What to look for in a roof when buying a home
Of all the elements that go into constructing a home, none are more important than the roof. It has multiple roles in keeping a house comfortable, livable, and safe.
A quality roof provides insulation and protection from the elements and supports the home structure and foundation. Many interior issues a home might have, from moisture damage to air conditioning problems, often stem from problems with the roof.
The condition of a roof reveals a great deal about the shape of a house. When you're in the market for a new home and are actively looking at houses, the roof’s condition is the first factor you should consider. Here are some of the details to look for and discuss with the current homeowner or realtor.

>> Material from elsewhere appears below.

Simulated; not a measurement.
{"formula": "RuP2", "space_group": "Pnnm", "property": "point defect", "of": {"defect": "Ru vacancy"}, "method": {"name": "r²SCAN supercell at one k-point, searched from several starting structures in PBEsol, corrected for its size, and set against HSE06's band edges", "program": "VASP 6.6.1, with our DFT code for the band edges and the permittivity, and pydefect 0.10.1 for the correction", "known_error": "This sort of defect wasn't checked systematically, but donors' levels deeper than 0.1 eV were 0.4 eV from measured ones on average, and anion vacancies' 0.6 eV; formation energies were 0.5 eV off for Schottky and Frenkel pairs, nearly all in halides, and a like calculation of neutral oxygen vacancies was 0.8 eV off."}, "notes": ["Charges from +4 to −2 were calculated, in a supercell of 48 atoms whose images lie 9.7 Å apart. There, at one mean-value k-point, away from Γ, VASP relaxed 24 defect structures with PBEsol, and then, with r²SCAN, the best at each charge that the defect held. A relaxation stops, often at its first step in the second functional, once it is predicted to gain under 4 meV more in the first or 8 meV in the second, and that gain is counted. One that runs out of steps may have up to 50 meV left. The size correction (after Kumagai and Oba) uses a static permittivity of 26 to 33 by axis."], "caution": "Some of these results are doubtful; see the notes after them.", "values": {"host_band_gap_eV": 1.06, "stable_charges": null, "transition_levels": [{"charges": "+2/+1", "above_valence_band_eV": null, "below_conduction_band_eV": null}], "formation_energy_with_fermi_level_at_valence_band_top_eV": {"+4": 3.48, "+3": 3.08, "+2": 2.84, "+1": null}, "formation_energy_with_fermi_level_in_mid_gap_eV": null, "growth_for_these_energies": {"favours_the_defect": "most", "chemical_potentials_from_elements_at_0_K_eV": {"Ru": -1.36}, "in_equilibrium_with": ["solid RuP₃ from the Materials Project"]}, "opposite_growth": {"chemical_potentials_from_elements_at_0_K_eV": {"Ru": -0.46}, "in_equilibrium_with": ["solid RuP from the Materials Project"], "adds_to_formation_energy_eV": 0.91}}, "structure": {"cell": {"a": 5.116, "b": 5.902, "c": 2.896}, "sites": [["Ru", "2a", 0, 0, 0], ["P", "4g", 0.1628, 0.3736, 0]], "relaxed_in": "r²SCAN", "starting_structure": "a measured one from the Crystallography Open Database"}, "ground_state": {"method": "r²SCAN", "program": "our DFT code", "energy_above_hull_meV_per_atom": 0, "magnetic_order": "none"}, "notes_on_the_results": {"notes": ["Aligned by the mean electrostatic potential, HSE06's valence-band top lies 0.35 eV below r²SCAN's, and its conduction-band bottom 0.07 eV above r²SCAN's, whose gap is 0.63 eV with the supercell's settings. Unless it is said below, a deep level stays put while those edges move, so its depth changes by that edge's shift.", "The level (+2/+1) isn't settled: at a charge of +1, its electron might trap itself in so polar a crystal, and no distortion that would trap it was calculated. Whatever that state's energy, the charges +2 and 0 cross 0.43 eV above the valence-band top and 0.63 eV below the conduction-band bottom.", "At a charge of 0, its 6 nearest P (at first 2.37 Å away) move by up to 0.2 Å outwards and 0.2 Å inwards. At a charge of −1, with one unpaired electron and 56% of the atoms' spin on two P and one Ru, its 6 nearest P (at first 2.37 Å away) move by up to 0.1 Å outwards and 0.2 Å inwards. At a charge of +2, one P atom nearby moves 1.2 Å away from the site, and then has 1 P at 2.06 Å and 2 Ru at 2.25 Å. At a charge of −2, its 6 nearest P (at first 2.37 Å away) move by up to 0.1 Å outwards and 0.2 Å inwards.", "The following capture's numbers are only for information, and aren't settled, since the energy of one of its two charges isn't. At a charge of −1 the defect can capture a hole from the valence-band top, which frees 0.69 eV. The atoms then move, by 0.8 amu^½ Å in mass-weighted distance, and give 0.11 eV to phonons, so the emission peaks at 0.58 eV. Of that relaxation, 0.03 eV is the correction for the cell's size, mostly for the ions' polarisation beyond it. The motion and its forces are only those within the cell. They relax too little within the cell for the phonons' energy to be told from noise, but by a classical estimate the band is 0.18 eV wide at half its height at 300 K. As it came, that energy is 42 meV, for a Huang–Rhys factor of 2.6, which is only for information. The two states' parabolas cross 0.77 eV up, which is the classical barrier to capture without light. Any error in HSE06's gap passes into these energies.", "These further numbers aren't settled. A state at a charge of +1 isn't counted, since a carrier might trap itself more deeply. If it is counted, then by r²SCAN's own states, at +4, +3, +2, +1, 0, −1 and −2, (+2/+1) lies 0.37 eV above the valence-band top, and (+1/0) lies 0.48 eV above the valence-band top.", "Two or more of the vacancy's holes can bond the anions around it in many ways, and the search began from few of those. In our tests on cations' vacancies a wider one lowered some states by over 1 eV, and changed the stable charges of 25 of 38, mostly by adding a positive one low in the gap. So at the charges that hold that many holes the energy may be too high, and a stable charge or a level may be missing or wrong. Whether a charge more negative than +1 is stable isn't known, since that turns on an energy that this method can't give.", "These numbers aren't settled, and are only for information. The charges that came out stable are +2, 0, −1 and −2. With the Fermi level at the valence-band top, the formation energy came out at 3.85 eV or less at a charge of +1, 3.69 eV at 0, 4.38 eV at −1 and 5.39 eV at −2. A bound isn't a run's energy, but that of the next charge with a weakly bound carrier added. Counted from the valence-band top, the runs put the level (+2/0) at 0.43 eV, the level (0/−1) at 0.69 eV and the level (−1/−2) at 1.01 eV. In mid-gap the formation energy came out at 3.69 eV.", "At a charge of +4 and +3, where it isn't stable, the last carriers may be the band's own, which only so small a cell holds near the defect. Only the nearest neighbours are listed, so longer bonds may be left out.", "The remaining notes are on the crystal's structure and ground state.", "At its size, the gap in r²SCAN is typically 20 to 40% too narrow, by our tests, and can be under half the real one."]}, "run_times": {"this_property": ["Our DFT code, r²SCAN single point (6 atoms, 108 k-points): 4 s on 4 vCPUs (AMD EPYC).", "Our DFT code, HSE06 single point with band energies (6 atoms, 250 k-points, bands at 5 k-points): 52 s on 16 vCPUs (AMD EPYC).", "Our DFT code, r²SCAN single point with band energies (6 atoms, 250 k-points, bands at 4 k-points): 5 s on 4 vCPUs (AMD EPYC).", "Our DFT code, r²SCAN DFPT Γ-point phonons, permittivity and Born charges with their ground state (6 atoms, 270 k-points, further k-points of its own for the field's response): 18 s on 16 vCPUs (AMD EPYC).", "pydefect, finite-size charge corrections, 26 runs: 2 to 6 s each on 4 vCPUs, summing to 71 s.", "Its runs, timed or not, include those on the perfect crystal, and any on an element, but not those behind its hull of competing phases."]}}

Items to look for in roof inspection for a new home
Composition. The most basic criteria to look for in a roof is what it's made of: asphalt or wood shingles, slate, metal, rubber, concrete, or other, less common materials. Knowing the composition of the roof is key to determining how much maintenance it will require and how long it's likely to last. Which brings us to…
Age. An old roof isn't necessarily a deal-breaker when buying a new home. Some construction materials used on roofs — slate and metal especially — were built to last for entire lifetimes. Others, like wood or asphalt shingles, usually need replacement after 20 to 30 years. Make it a priority to find out how long the current roof has been in place.

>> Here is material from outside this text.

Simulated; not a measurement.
{"formula": "B", "space_group": "Pnnm", "property": "point defect", "of": {"defect": "Si on B's site", "site": ["B", "4g", 0.3302, 0.9807, 0]}, "method": {"name": "HSE06 supercell at one k-point, with the atoms held where r²SCAN left them after a search in PBEsol, and corrected for its size", "program": "VASP 6.6.1, with our DFT code for the band gap and the permittivities, and pydefect 0.10.1 for the correction", "known_error": "Twenty donors' levels were 0.13 eV from measured ones on average, but the eight deeper than 0.1 eV were 0.3 off and the worst 1.2."}, "notes": ["Charges from +1 to −1 were calculated, in a supercell of 112 atoms whose images lie 10.1 Å apart. There, at one mean-value k-point, away from Γ, VASP relaxed ten defect structures with PBEsol, and then, with r²SCAN, the best at each charge that the defect held. A relaxation stops, often at its first step in the second functional, once it is predicted to gain under 4 meV more in the first or 8 meV in the second, and that gain is counted. One that runs out of steps may have up to 50 meV left. The size correction (after Kumagai and Oba) uses a static permittivity of 9 to 21 by axis. Of three sites it is on the one that is lowest at a charge of +1, by 1.37 and 1.83 eV in PBEsol. Its other charges were started only there, and on another site its levels may differ. Of the five sites that B has, only three were calculated.", "Only the nearest neighbours are listed, so longer bonds may be left out.", "A shallow level's depth isn't the hybrid's own, since the model takes its mass and permittivity from the study in r²SCAN.", "The remaining notes are on the crystal's structure and ground state.", "A real form can lie above another if it is made at high pressure or temperature. DFT can also misrank two forms, as r²SCAN puts rutile above anatase, and hcp Co above bcc.", "The gap in r²SCAN is typically 20 to 30% too narrow, by our tests."], "caution": "Some of these results are doubtful; see the notes after them.", "structure": {"cell": {"a": 5.032, "b": 5.6, "c": 6.935}, "sites": [["B", "4g", 0.1479, 0.2292, 0], ["B", "4g", 0.3302, 0.9807, 0], ["B", "4g", 0.3357, 0.4924, 0], ["B", "8h", 0.1531, 0.4072, 0.2081], ["B", "8h", 0.1606, 0.7192, 0.1253]], "relaxed_in": "r²SCAN", "starting_structure": "a calculated one from the Materials Project"}, "values": {"host_band_gap_eV": 2.21, "stable_charges": [1, 0], "further_charges_may_be_stable": true, "transition_levels": [{"charges": "+1/0", "above_valence_band_eV": 2.17, "below_conduction_band_eV": 0.04, "kind": "shallow donor"}]}, "ground_state": {"method": "r²SCAN", "program": "our DFT code", "energy_above_hull_meV_per_atom": 29, "magnetic_order": "none"}, "notes_on_the_results": {"notes": ["VASP then ran HSE06 on two of the defect's structures and on the perfect cell, with the atoms held. Those are the states that were stable in r²SCAN or might become so, and the hybrid hasn't tested any other charge. The valence-band top is the perfect cell's highest level, moved by r²SCAN's step from its k-point to the true top, and the gap of 2.2 eV is HSE06's by our DFT code.", "As the Fermi level rises through the gap, the defect's charge goes from +1 to 0. (+1/0) is shallow: no deeper state of its electron was found, and a hydrogen-like model with a calculated band mass of 0.51 free-electron masses binds it by roughly 0.043 eV. No negative state was found to be stable in the gap.", "Counting from the valence-band top, the study from r²SCAN's energies, in the same gap, has (+1/0) shallow, about 0.043 eV from the conduction-band bottom by a hydrogen-like model.", "At a charge of +1, it has 6 B at 1.85 to 2.13 Å, where B had 6 B at 1.67 to 2.07 Å.", "In HSE06 some of the charge is in a band at a charge of 0, so that state is left out.", "At a charge of −1 the extra electrons spread widely from each of the search's usual starting structures that settled in PBEsol, whose conduction band lies too low. So four distorted starting structures were relaxed again at a k-point where that band lies 0.45 eV higher. None gave a settled structure with those electrons localised in the gap. A DX centre isn't ruled out.", "These further numbers aren't settled. A state at a charge of 0 isn't counted, since some of the charge is in a band. If it is counted, then by HSE06's own states, at +1 and 0, (+1/0) lies 0.16 eV below the conduction-band bottom. The energy of so spread an electron depends on the cell. At its one k-point, the perfect crystal's lowest empty level lies 0.25 eV above the conduction-band bottom, and the electron gains up to 0.17 eV by exchange with itself.", "The remaining notes are on the crystal's structure and ground state.", "Another structure of this formula, a measured one (COD 9017847) in space group R-3m, lies 29 meV per atom below the crystal."]}, "run_times": {"this_property": ["Our DFT code, r²SCAN single point (28 atoms, 48 k-points): 5 s on 4 vCPUs (AMD EPYC).", "Our DFT code, HSE06 single point with band energies (28 atoms, 54 k-points, bands at 7 k-points): 84 s on 16 vCPUs (AMD EPYC).", "Our DFT code, r²SCAN single point with band energies (28 atoms, 108 k-points, bands at 4 k-points): 21 s on 4 vCPUs (AMD EPYC 7R43).", "Our DFT code, r²SCAN DFPT Γ-point phonons, permittivity and Born charges with their ground state (28 atoms, 72 k-points, further k-points of its own for the field's response): 5 s on one H100 GPU.", "pydefect, finite-size charge corrections, 10 runs: 2 to 3 s each on 4 vCPUs, summing to 21 s.", "Its runs, timed or not, include those on the perfect crystal, and the semilocal search for the defect's structures."]}}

Drainage system. Most homes use a simple network of external gutters, drains, and downspouts to redirect rainwater off the roof. Although there are some exceptions. Flat roofs don't have slopes that gravitate water toward the ground; therefore, many use "scupper" drains, which are openings around the edge of the roof that lead to downspouts. Other homes use inner drainage systems, which direct water to "hidden" underground drains, much like showers or tubs do. Roofs with traditional rain gutters are generally easier to maintain, but scupper and inner drainage systems may be more attractive and less susceptible to freezing.

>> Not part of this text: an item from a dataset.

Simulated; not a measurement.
{"formula": "Y2ScN3", "space_group": "P-3m1", "property": "point defect", "of": {"defect": "Zr on Sc's site"}, "method": {"name": "r²SCAN supercell at one k-point, searched from several starting structures in PBEsol, corrected for its size, and set against HSE06's band edges", "program": "VASP 6.6.1, with our DFT code for the band edges and the permittivity, and pydefect 0.10.1 for the correction", "known_error": "Twenty donors' levels were 0.15 eV from measured ones on average, but the seven deeper than 0.1 eV were 0.4 off and the worst 1.4; formation energies were 0.5 eV off for Schottky and Frenkel pairs, nearly all in halides, and a like calculation of neutral oxygen vacancies was 0.8 eV off."}, "notes": ["Charges from +1 to −1 were calculated, in a supercell of 54 atoms whose images lie 10.1 Å apart. There, at one mean-value k-point, away from Γ, VASP relaxed nine defect structures with PBEsol, and then, with r²SCAN, the best at each charge that the defect held. A relaxation stops, often at its first step in the second functional, once it is predicted to gain under 4 meV more in the first or 8 meV in the second, and that gain is counted. One that runs out of steps may have up to 50 meV left. The size correction (after Kumagai and Oba) uses a static permittivity of 67 to 70 by axis.", "Only the nearest neighbours are listed, so longer bonds may be left out."], "caution": "Some of these results are doubtful; see the notes after them.", "values": {"host_band_gap_eV": 0.99, "stable_charges": [1, 0], "further_charges_may_be_stable": true, "transition_levels": [{"charges": "+1/0", "above_valence_band_eV": 0.99, "below_conduction_band_eV": 0.0, "kind": "shallow donor"}], "formation_energy_with_fermi_level_at_valence_band_top_eV": {"+1": -1.61, "0": -0.62}, "formation_energy_with_fermi_level_in_mid_gap_eV": -1.12, "growth_for_these_energies": {"favours_the_defect": "most", "chemical_potentials_from_elements_at_0_K_eV": {"Zr": -3.31, "Sc": -3.33}, "in_equilibrium_with": ["the phases into which the crystal would decompose, in its place", "solid ScN from the Materials Project", "solid Sc₅ZrN₆ from Alexandria"]}}, "structure": {"cell": {"a": 3.373, "c": 8.256}, "sites": [["Y", "2d", "1/3", "2/3", 0.3266], ["Sc", "1a", 0, 0, 0], ["N", "1b", 0, 0, 0.5], ["N", "2d", "1/3", "2/3", 0.8458]], "relaxed_in": "r²SCAN", "starting_structure": "a calculated one from the Open Quantum Materials Database"}, "ground_state": {"method": "r²SCAN", "program": "our DFT code", "energy_above_hull_meV_per_atom": 51, "magnetic_order": "none"}, "notes_on_the_results": {"notes": ["Its formation energy is below zero at every Fermi level, so either the crystal takes up this defect in bulk, or a competing phase that would limit it isn't listed.", "Aligned by the mean electrostatic potential, HSE06's valence-band top lies 0.45 eV below r²SCAN's, and its conduction-band bottom 0.07 eV above r²SCAN's, whose gap is 0.46 eV with the supercell's settings. Unless it is said below, a deep level stays put while those edges move, so its depth changes by that edge's shift.", "The level (+1/0) is shallow: no deeper state of its electron was found by a search that began in PBEsol, and a hydrogen-like model with a calculated band mass of 0.24 free-electron masses binds it by under 0.01 eV.", "At a charge of +1, it has 6 N at 2.29 Å, where Sc had 6 N at 2.33 Å.", "These energies put the crystal 51 meV per atom above its competing phases of other formulas, so it is taken as level with them, which narrows the chemical potentials' range or fixes them.", "Where Zr has a partly filled d or f shell, its levels are less sure, since r²SCAN misplaces such a shell. At a charge of −1 the extra electrons spread widely from each of the search's usual starting structures that settled in PBEsol, whose conduction band lies too low. So three distorted starting structures were relaxed again at a k-point where that band lies 0.19 eV higher. None gave a settled structure with those electrons localised in the gap. A DX centre isn't ruled out.", "N₂ is taken as no richer than at 1000 K and 1 bar, and all else is at 0 K. No growth is in equilibrium with so unstable a crystal. Its own atoms' chemical potentials are on average 0.05 eV higher than those that are used, and one element's may be many times that, which would shift the formation energies, but not the levels.", "The remaining notes are on the crystal's structure and ground state.", "In r²SCAN, a gap as narrow as this crystal's is often half the real one, or less."]}, "run_times": {"this_property": ["Our DFT code, r²SCAN single point (6 atoms, 144 k-points): 4 s on 4 vCPUs (Intel Xeon 6975P-C).", "Our DFT code, HSE06 single point with band energies (6 atoms, 243 k-points, bands at 1 k-point): 21 s on 16 vCPUs (AMD EPYC).", "Our DFT code, r²SCAN single point with band energies (6 atoms, 243 k-points, bands at 4 k-points): 7 s on 4 vCPUs (Intel Xeon Platinum 8488C).", "Our DFT code, r²SCAN DFPT Γ-point phonons, permittivity and Born charges with their ground state (6 atoms, 243 k-points, 1,125-point k-mesh for the density and further k-points of its own for the field's response): 87 s on 4 vCPUs (AMD EPYC 9R45).", "pydefect, finite-size charge corrections, 8 runs: 1 to 2 s each on 4 vCPUs (AMD EPYC), summing to 11 s.", "Its runs, timed or not, include those on the perfect crystal, and any on an element, but not those behind its hull of competing phases."]}}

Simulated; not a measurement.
{"formula": "MoSeS", "space_group": "R3m", "property": "point defect", "of": {"defect": "S vacancy"}, "method": {"name": "HSE06 supercell at one k-point, with the atoms held where r²SCAN+rVV10 left them after a search in PBEsol, and corrected for its size", "program": "VASP 6.6.1, with our DFT code for the band gap and the permittivities, and pydefect 0.10.1 for the correction", "known_error": "Seven anion vacancies' levels were 0.5 eV from measured ones on average."}, "notes": ["Charges from +2 to −2 were calculated, in a supercell of 48 atoms whose images lie 9.8 Å apart. There, at one mean-value k-point, away from Γ, VASP relaxed ten defect structures with PBEsol, and then, with r²SCAN+rVV10, the best at each charge that the defect held. A relaxation stops, often at its first step in the second functional, once it is predicted to gain under 4 meV more in the first or 8 meV in the second, and that gain is counted. One that runs out of steps may have up to 50 meV left. The size correction (after Kumagai and Oba) uses a static permittivity of 6.6 to 16.0 by axis.", "Each charge's spin was chosen in PBEsol, at a k-point that splits degenerate levels, so a higher one may be the true one."], "caution": "Some of these results are doubtful; see the notes after them.", "values": {"host_band_gap_eV": 1.38}, "structure": {"cell": {"a": 3.241, "c": 19.07}, "sites": [["Mo", "3a", 0, 0, 0], ["Se", "3a", 0, 0, 0.2447], ["S", "3a", 0, 0, 0.4131]], "relaxed_in": "r²SCAN+rVV10", "starting_structure": "a calculated one from the Open Quantum Materials Database"}, "ground_state": {"method": "r²SCAN+rVV10", "program": "our DFT code", "energy_above_hull_meV_per_atom": 7, "magnetic_order": "none"}, "notes_on_the_results": {"notes": ["VASP then ran HSE06 on four of the defect's structures and on the perfect cell, with the atoms held. Those are the states that were stable in r²SCAN or might become so, and the hybrid hasn't tested any other charge. The valence-band top is the perfect cell's highest level, moved by r²SCAN's step from its k-point to the true top, and the gap of 1.4 eV is HSE06's by our DFT code.", "As the Fermi level rises through the gap, the defect's charge goes from 0 to −1, then −2. (0/−1) lies 0.82 eV above the valence-band top and 0.56 eV below the conduction-band bottom. (−1/−2) lies 1.29 eV above the valence-band top and 0.08 eV below the conduction-band bottom. No positive state was found to be stable in the gap (though the crossing (+1/0) lies only 0.18 eV inside the valence band).", "Counting from the valence-band top, the study from r²SCAN+rVV10's energies, in the same gap, has (0/−1) at 0.88 eV; (−1/−2) at 1.31 eV.", "At a charge of 0, its 3 nearest Mo (at first 2.41 Å away) move by under 0.05 Å on average. At a charge of −1, with one unpaired electron and 82% of the atoms' spin on three Mo, its 3 nearest Mo (at first 2.41 Å away) move about 0.05 Å outwards. At a charge of −2, with two unpaired electrons and 76% of the atoms' spin on three Mo, its 3 nearest Mo (at first 2.41 Å away) move about 0.05 Å outwards.", "That near the conduction-band bottom, and at so high a charge, (−1/−2) may not lie in the gap at all, given the error of the correction for the cell's size.", "The remaining notes are on the crystal's structure and ground state.", "At its size, the gap in r²SCAN+rVV10 is typically 20 to 40% too narrow, by our tests, and can be under half the real one."]}, "run_times": {"this_property": ["Our DFT code, r²SCAN single point, 2 runs (3 atoms): 3 s (196 k-points) and 4 s (722 k-points) on 4 vCPUs (AMD EPYC).", "Our DFT code, r²SCAN single point with band energies, 3 runs (3 atoms): from 4 s (196 k-points, bands at 37 k-points) to 6 s (432 k-points, bands at 4 k-points) on 4 vCPUs (AMD EPYC), summing to 16 s.", "Our DFT code, HSE06 single point with band energies (3 atoms, 432 k-points, bands at 3 k-points): 39 s on 16 vCPUs (AMD EPYC).", "Our DFT code, r²SCAN DFPT Γ-point phonons, permittivity and Born charges with their ground state (3 atoms, 338 k-points, further k-points of its own for the field's response): 28 s on 4 vCPUs (AMD EPYC).", "pydefect, finite-size charge corrections, 15 runs: 1 to 3 s each on 4 vCPUs (AMD EPYC), summing to 27 s.", "Its runs, timed or not, include those on the perfect crystal, and the semilocal search for the defect's structures."]}}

Damage. Check for damage in the roof that may indicate the presence of leaks or breaks. Missing or buckled shingles, wear and tear, moisture around flashing of vents or chimneys, peeled paint, damp spots, or sagging roof portions may require maintenance. Also, check the uppermost regions inside the house — usually the attic — to find visible beams of light or the presence of water damage on the ceiling.
Fungal growth. Algae, mold, moss, mildew, and other fungal growth can slowly eat away at the materials on a roof and even lead to interior damage. Look for detectable signs of fungal growth. Other indicators of mold growth aren't always obvious to the naked eye, so check the ceilings and highest reaches of the house for signs of advanced mold growth.
Ventilation. Look for the presence and condition of outside vents. These include air intake and exhaust vents on the roof and attic or gable vents on the sides of the house. Whatever system is used should support optimal airflow throughout all seasons.